LAHORE – An accountability court in Lahore granted the National Accountability Bureau (NAB) 10-day physical remand of Pakistan Muslim League-Nawaz (PML-N) leaders Khawaja Saad Rafique and his brother Salman Rafique.
Tight security arrangements were put in place when the Khawajas were produced before the NAB court in connection with the Paragon Housing Society scam, with party loyalists raising slogans against the detention of the leaguers.
‘Tera bhai, mera bhai, Saad Bhai Saad bhai,’ was one of the slogans raised outside the court premises in a show of support to the politician.
NAB had presented the brothers in the accountability court and requested their 15-day physical remand, however, the court approved the request for 10 days.
The politicians would be produced before the court again on December 22nd.
The duo was arrested from the Lahore High Court a day earlier after their interim bail was not extended by the court.
The brothers are under the radar of NAB in the Paragon Housing Society scam located in Lahore.

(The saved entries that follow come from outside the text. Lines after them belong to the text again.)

Calculated properties

| formula | space group | method | shear modulus (Hill average) [GPa] | Young's modulus (Hill average) [GPa] | elastic constant C11 [GPa] | elastic constant C12 [GPa] | elastic constant C13 [GPa] | elastic constant C33 [GPa] |
|---|---|---|---|---|---|---|---|---|
| hexagonal MoSe4W | P-6m2, no. 187 | GFN1-xTB (tight binding) | 29.73 | 74.28 | 152.9 | 25.51 | 9.90 | 76.71 |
## trigonal strontium yttrium sulfide (SrY₂S₃) (P-3m1), initial symmetry P-3m1, configuration 2
WC results
remark: doubtful: it includes the strain energy of another functional's geometry
total energy with respect to the P-3m1 structure (form 1): -3.160 meV atom⁻¹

First-principles data

Calculations on HfTaRe (space group Imma) with GGA-PBE yield a volume of 19 Å³/atom.

Calculations on Hg₂MnReO₆ (space group No. 225) with SevenNet-0 (machine-learned potential) (remark: not the ground state) yield a bulk modulus of 109 GPa.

Simulation summary

[HSE06] sodium zirconium vanadium fluoride (NaZr₂VF₁₁) in C2/m, Mo_V, on 1 of 4 sublattice sites: computed widest gap near the Fermi level = 1.251 eV, computed gap between filled and empty levels = 1.251 eV, net spin moment of the cell = 11 μB, largest spin moment on one atom = 2.460 μB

Computed values

formula & symmetry & method & remark & ω$_{max}$(Γ) [cm⁻¹] \\
\hline
Na$_3$TaSSe$_3$ & #160 & r²SCAN & without LO-TO splitting & 423 \\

Crystal, Symmetry, System, Functional, Electron affinity (EA) [eV], lab value
LaAsO4(112) slab, I41/a, "outermost layer O, subsurface O, O and O, from the bulk band edges", r²SCAN, 2.50, -
monoclinic Ba2MgSi2O7(010) slab, -, "outermost layer 2 Ba, subsurface 2 O, from the bulk band edges", HSE06, -1.34, -
double perovskite Sr2ScSbO6(001) slab, P21/c, "outermost layer 2 O, subsurface ScSb, from the bulk band edges", HSE06, 1.06, -
cubic GeTe(110) slab, -, "outermost layer GeTe, subsurface GeTe, from the bulk band edges", r2SCAN+rVV10, 4.14, "GeTe (R3m): electron affinity 4.2 eV (2e+20 carriers per cm³, from Al-Al2O3-GeTe junction, tunnelling)"
CdBeS2(110) slab, Pmc21, "outermost layer CdBeS, subsurface S, from the bulk band edges", r²SCAN, 3.27, -
CaGa4O7(111) slab, C2/c, "outermost layer O, subsurface Ca, Ga and O, from the bulk band edges", HSE06, 3.11, -
BiGaTeO6(11-20) slab, P312, "outermost layer 2 O, subsurface O, from the bulk band edges", r²SCAN, 4.24, -
TlTaS3(101) slab, Pnma, "outermost layer Tl (out of TlS2), subsurface S, Tl, 2 S (out of TlS2) and Ta, from the bulk band edges", r²SCAN, 3.94, -
GaAlO3, Pna21, "(100) surface, ending in 2 O (out of Ga2Al2O3) over Ga2Al2O (out of Ga2Al2O3) and 6 O, from the bulk band edges", r²SCAN, 3.27, -
Mg2CdZnS4(110) slab, I-42m, "outermost layer CdZnS2, subsurface S, from the bulk band edges", r²SCAN, 3.92, -
SrAlNbO5, C2/c, "(110) surface, ending in Al over O, from the bulk band edges", HSE06, 4.75, -
BiTaO4, P-1, "(01-1) surface, ending in O over O and TaO, from the bulk band edges", r²SCAN, 4.68, -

First-principles data

With rMS-RPBEl, we obtain for Ag2GeSiS4 [Fmm2] a volume of 22.1 A^3/atom.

Simulation summary

Crystal, System, Theory, Remark, O K-edge absorption cross section at the 1st of 3 peaks [Mb], O K-edge XAS peak cross-section (peak 2 of 3) [Mb], Oxygen K-edge X-ray absorption cross section at peak 3 of 3 [Mb]
non-crystalline InGaZnO4 formed by cooling at 3 kelvin per picosecond, "O atom (neighbours Zn at 1.91 Å (which has 4 O), Zn at 1.97 Å (4 O), In at 2.08 Å (5 O), In at 2.56 Å (6 O)), non-defective cell, melt-quench realization 2, spectrum broadened by 1 eV, photon energies calibrated using the experimental ZnO peak", r²SCAN with half a core hole, not checked against measurements; a learned potential made the glass, 0.95, 0.77, 0.81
Calculated properties

At the optB88-vdW//rev-vdW-DF2 level, oxygen adatom on CO-precovered ruthenium (0001) (7.9 × 10¹⁴ CO per cm²) (1.02 nm² cell) (remark: the same calculation in rev-vdW-DF2 missed its lab check on clean surfaces) shows a ΔE_form (ref. H2O(g) and H2(g)) of -0.24 eV and a change in adsorption energy relative to the clean surface (positive = weaker binding) of 0.45 eV.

Simulation summary

At the r²SCAN level, CaTe2O5 [C2/c] (remark: doubtful: it includes the strain energy of another functional's geometry) shows a formation energy of -1.78 eV per atom.
According to r²SCAN+SOC, Rh4Zn3Sn [I4/mmm, no. 139] has a formation energy of -0.52 eV per atom.
At the PBEsol level, Al2Hf2O7 [C2/m] shows a formation energy of -3.08 eV per atom.
According to BEEF-vdW, GaBiO2 [C2/m] (remark: doubtful: it includes the strain energy of another functional's geometry) has a formation energy of -1.27 eV per atom.
According to rev-vdW-DF2, Ti2HgBr4 [C2/m, no. 12] has a formation energy of -1.18 eV per atom.
At the SCAN+rVV10 level, CaPtPdGe2 [I-4m2, no. 119] (remark: doubtful: it includes the strain energy of another functional's geometry) shows a formation energy of -0.87 eV per atom.
At the optPBE-vdW level, PbHg2SnS4 [Pmmm, no. 47] shows a formation energy of -0.33 eV per atom.
At the r²SCAN level, Pd4LiAg2 [Immm, no. 71] shows a formation energy of -0.15 eV per atom.
According to WC, L10 VRh (remark: doubtful: it includes the strain energy of another functional's geometry) has a formation energy of -0.37 eV per atom.
According to PBEsol, Zr4Ti2WBi [Amm2, no. 38] has a formation energy of 0.00 eV per atom.
According to PBEsol, ZrSn2 [I4_1/amd, no. 141] has a formation energy of -0.41 eV per atom.
According to PBEsol, In5N2Sb3 [Imm2] has a formation energy of 0.13 eV per atom.
According to PBEsol, PtIr2Ge4 [R-3m] has a formation energy of -0.31 eV per atom.
At the PET-OMat-S (machine-learned potential) level, Cs3TaSeTe3 [R3m, no. 160] shows a formation energy of -0.93 eV per atom.
According to HSE06, TaPt4SSe9 [P3m1] (remark: doubtful: it includes the strain energy of another functional's geometry) has a formation energy of -0.56 eV per atom.
At the LDA level, Cd2In3MnS8 [R-3m, no. 166] (remark: doubtful) shows a formation energy of -0.65 eV per atom.
At the rev-vdW-DF2 level, ZrHf2Se4Te2 [P3m1] shows a formation energy of -1.18 eV per atom.
According to RPA@r²SCAN, Hf2FePdP2 [P-4m2] has a formation energy of -0.76 eV per atom.
At the PBEsol level, TiTa2VC4 [R3m] shows a formation energy of -0.69 eV per atom.
At the vdW-DF level, MgHg7Te8 [I-42m, no. 121] (remark: doubtful: it includes the strain energy of another functional's geometry) shows a formation energy of -0.21 eV per atom.
According to MACE-MPA-0 (machine-learned potential), FeMg6Ge2 [P-62m, no. 189] has a formation energy of -0.01 eV per atom.
According to PBEsol, IrNi7 [Fm-3m, no. 225] has a formation energy of 0.02 eV per atom.
At the BEEF-vdW level, Ti2Cu6B [Fm-3m] shows a formation energy of 0.16 eV per atom.
At the r²SCAN level, Al4N3P [R3m, no. 160] shows a formation energy of -1.16 eV per atom.
According to r²SCAN, CuInSbSe4 [Imma, no. 74] has a formation energy of -0.38 eV per atom.
At the MACE-MPA-0 (machine-learned potential) level, LuCoGa5 [P4/mmm, no. 123] shows a formation energy of -0.46 eV per atom.
According to r²SCAN, Ta3BC3 [Imm2] has a formation energy of -0.20 eV per atom.
At the MACE-MPA-0 (machine-learned potential) level, AgCu2Al3 [P-3m1, no. 164] shows a formation energy of -0.06 eV per atom.
At the LDA level, Ba2Pd4Sn3Bi [P-4m2, no. 115] shows a formation energy of -0.74 eV per atom.
At the r²SCAN level, Ag2AlGaSe4 [I-4, no. 82] shows a formation energy of -0.64 eV per atom.
According to HSE06, MnGa2PO8 [Cmmm, no. 65] (remark: doubtful: it includes the strain energy of another functional's geometry) has a formation energy of -1.63 eV per atom.
At the HSE06 level, Cs2Li2NiPdSe4 [Pmm2, no. 25] shows a formation energy of -0.88 eV per atom.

DFT results

crystal & symmetry & system & functional & theoretical band gap [eV] \\
\hline
As$_2$BaCrNi & I$\bar{4}$m2 & pressure: 12 GPa & optPBE-vdW & 0.00 \\
BeBi$_2$Cs$_2$K$_2$ & R$\bar{3}$m & - & hybrid DFT (HSE06) & 0.97 \\
Li2ZnSi & F-43m & - & evGW@r2SCAN & 0.56 \\
Ag$_2$BaO$_2$ & I4$_1$/amd & - & B3PW91 & 3.45 \\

Computed values

| Compound | Symmetry | System | Functional | Remark | Result | observed |
|---|---|---|---|---|---|---|
| Ag₂Th (112̄0) | P6/mmm | thickness t = 12.0 Å | r2SCAN meta-GGA | - | mean NN distance 2.950 Å; film thickness measured between the outermost atomic centers 9.786 Å; shortest interatomic distance 2.795 Å | - |
| Mo₃W (0001) | R3̄m | thickness t = 5.5 Å | DFT-LDA | - | vacuum work function 3.89 eV | - |
| GaHf₂ | I4/mcm | neutral Ga-on-Hf antisite defect, periodic cell with 24 atoms | DFT (PBE) | - | average outward movement of the atoms coordinating the defect site 0.023 Å; largest displacement of a host atom 0.067 Å | - |
| HfN | Immm | - | DFT (PBEsol) | - | N(E) within ~0.4 eV of E_F 0.293 states/eV per atom; direction-averaged Drude plasma frequency 9.368 eV; direction-averaged resistivity scaling figure of merit (ρ_0λ) 6.449 10⁻¹⁶ Ω m² | HfN (Fm-3m): plasma energy 7.3 eV (film, 295 K, Drude-Lorentz fit to published optical spectra) |
| CoPtNi2Si4 | Pm | - | DFT-LDA | - | N(E) within ~0.4 eV of E_F 0.296 states/eV per atom | - |
| TaC | - | (11-20) film, about 8 Å thick, with W for the outermost Ta | PW91 | - | vacuum work function 4.63 eV | - |
| TiSiC2 | P3m1 | - | DFT (PBE) | without LO-TO splitting | highest Γ-point phonon frequency 809 cm-1 | - |
| BiSbTe₃ | R3m | - | PBE+D3 | - | V/N 33.5 A^3/atom | - |
| Ge₁₁Si₃ | P1 | In dopant on a Ge site (site 6 of 11), 1 out of 22 | DFT (PBEsol) | - | calculated highest occupied to lowest unoccupied eigenvalue gap 0.000 eV | - |
| cubic AlAs | - | - | DFT (PBEsol) | - | V/N 22.9 A^3/atom | volume 22.67 Å³/atom (diffraction) |
| Fe4SbAs | P4mm | - | rSCAN | - | magnetic moment 1.68 μ_B/atom | - |
| GaInNSb | P3m1 | - | DFT (PBEsol) | - | E_form 0.10 eV/atom | - |
| TiNbSi2 | Immm | (010) surface, 8.9 Å film | rev-vdW-DF2 | - | vacuum work function 4.06 eV | - |
| Ba₃O₉RuSn₂ | P3̄m1 | - | DFT (PBEsol) | - | magnetic moment 0.13 μ_B/atom | - |
| InN₂Sc | R3̄m | neutral Sc-site vacancy, periodic cell with 28 atoms | DFT (PBEsol) | - | average outward movement of the atoms coordinating the defect site 0.172 Å; largest displacement of a host atom 0.172 Å | - |
| Ga₂In₂Se₃Te | P3m1 | - | PBE+D3(BJ) | - | a 3.966 Å; cell parameter along the c axis 16.40 Å | - |
| AlAs₆Ga₃In₂ | P31m | - | DFT (PBEsol) | - | maximum phonon frequency at Γ (simulation cell) 354.3 cm-1; formation energy referenced to the P3m1 phases of InGaAs₂ and AlGaAs₂ -4.198 meV/atom | - |
| MgSe₂Zn | R3m | - | DFT-LDA | - | a 4.029 Å; cell parameter along the c axis 19.90 Å; ρ_calc 4.409 g/cc; mean NN distance 2.440 Å; shortest interatomic distance 2.406 Å | - |
| CoNi₂Si₆ (0 0 1) | Immm | thickness t = 22.7 Å | DFT (PBEsol) | - | mean NN distance 2.302 Å; film thickness measured between the outermost atomic centers 20.86 Å; shortest interatomic distance 2.251 Å | - |
| Ga₄SSe₃ | P3m1 | I dopant on a Se site (site 2 of 3), 1 out of 12 | PET-OMat-S (machine-learned potential) | doubtful: it includes the strain energy of another functional's geometry | substitution energy 1.02 eV | - |
| MoSSe | P3̄m1 | neutral S self-interstitial, 36-atom supercell, referenced to the pure elements | r2SCAN+D3(BJ) | - | formation enthalpy 1.39 eV | - |
| NbSSe₃Ta | P3m1 | Sb dopant on a Ta site, 1 out of 4 | PBE+D3(BJ) | doubtful | N(E) within ~0.4 eV of E_F 0.569 states/eV per atom | - |
| Lu₄SSe₃ | Pm3̄m | - | r2SCAN meta-GGA | - | N(E) within ~0.4 eV of E_F 0.411 states/eV per atom; maximum phonon frequency at Γ (simulation cell) 236.1 cm-1; formation energy referenced to the Fm3̄m phases of LuS and LuSe 20.31 meV/atom | - |
| Br₃CsV | P6₃/mmc | - | DFT (PBEsol) | not the ground state | maximum local spin moment 2.472 μB | ordered moment 1.87 μB (CsNiCl3 type, for V, neutron diffraction) |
At the rev-vdW-DF2 level, cubic VBaS3 [#221] (external pressure of 4 GPa) shows an average DOS within approximately ±0.2 eV of the Fermi level of 0.515 states/eV per atom and a spin polarization near the Fermi level of 14.70 %.
At the DFT-PBEsol level, tetragonal RuLaGe [#129] shows a volume per atom of 21 Å^3/atom.
According to DFT-r2SCAN, In3N2As [I-4m2] has an average DOS within approximately ±0.2 eV of the Fermi level of 0.145 states/eV per atom.
According to PET-OMat-S (machine-learned potential), rhombohedral Au4W [#166] has a volume per atom of 17 Å^3/atom.
According to optB88-vdW, rhombohedral InAuSTe [#160] (remark: without LO-TO splitting) has a maximum zone-center phonon frequency (no LO-TO splitting) of 199 cm⁻¹.
According to DFT-r2SCAN, rhombohedral Bi2Sn2Ca [#166] (biaxial ε∥ = -1%, (10-10) plane) has a cell parameter a of 4.550 Å, a unit-cell edge length c of 27.14 Å, a ρ_calc of 7.182 g/cc, an avg. NN distance rNN of 3.079 Å, a shortest bond length from Bi to its first coordination sphere of 3.032 Å and a largest Bi–ligand distance in the first coordination shell of 3.277 Å.
According to HSE06+D3, triclinic C5H4N2O3Se2 [#2] (constrained to the C5H4N2O3S2 lattice) has a calculated bandgap energy of 3.0 eV.
At the r²SCAN+D3(BJ) level, monoclinic CCl3F3Ge [#12] (constrained to the CCl3F3Si lattice) (remark: doubtful) shows a CBM effective mass of 2.17 m₀.
According to rev-vdW-DF2, Cd5PbS3Se3 [P3m1] has a ΔEf of -0.6 eV atom⁻¹.
At the MACE-MPA-0 (machine-learned potential) level, CdHgZn2S4 [I-42m] shows an incompressibility of 59 GPa.
At the rVV10 level, CAl4F6O [R3m] shows a lowest zone-center optical phonon frequency (negative if imaginary) of -144.5 cm⁻¹.
At the DFT (LDA) level, hexagonal Al2ZnB6 [#191] (ordered P6/mmm structure with 42% unlike-atom pairs) (remark: doubtful: it includes the strain energy of another functional's geometry) shows a ΔEf of 0.0 eV atom⁻¹.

1. (10-10) 2H-AuAlO2 surface: r2SCAN+U+rVV10 IP 4.78 eV
2. Ba24Zr5RuO36 in P-3, (11-20) surface: r²SCAN IP 2.24 eV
Compound  Space group  Case  Functional  Average binding energy of interstitial Fe [eV]  Volume expansion upon Fe insertion [%]  Energy above competing phases after full Fe insertion [meV atom⁻¹]
VTe$_2$ (vanadium telluride)  No. 164  element: Fe  r2SCAN+rVV10  -0.56  31.8  286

Calculated properties

AlNb₄Ru₅ (#123)
functional: r2SCAN meta-GGA
heat of formation: -0.40 eV per atom

As₅PSc₆ (#12)
functional: PET-MAD-S 1.6 (machine-learned potential)
heat of formation: -1.62 eV per atom

CuF₆Mo (#148)
functional: GAM
heat of formation: -2.19 eV per atom

AlGaSe₃TeZn (#1)
functional: r2SCAN meta-GGA
heat of formation: -0.78 eV per atom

During the last hearing, the bureau’s prosecutor said that NAB was conducting its investigation against the Khawaja brothers on the basis of the law and added that they were ‘certainly’ linked to the Paragon Housing Society; Saad Rafique denies any links with the private housing society.
“Rafique’s wife had partnered with Qaisar Amin Butt in the housing scheme, and that the brothers had received money from the housing society,” the prosecutor alleged.
The prosecutor claimed that the Khawaja brothers have admitted that they took millions of rupees as commission adding that Saad’s brother-in-law was also a partner in the society.
“If money is earned through illegal means and still mentioned in tax returns, it doesn’t make it legitimate,” he contended before the bench.
The NAB prosecutor argued that in a statement given to NAB, Shahid Butt, another accused, had alleged that Saad attended every meeting and issue people allotment letters.
On the occasion, Advocate Azam Nazir Tarar, the brothers’ counsel informed the court that their clients had not skipped even one of the hearings.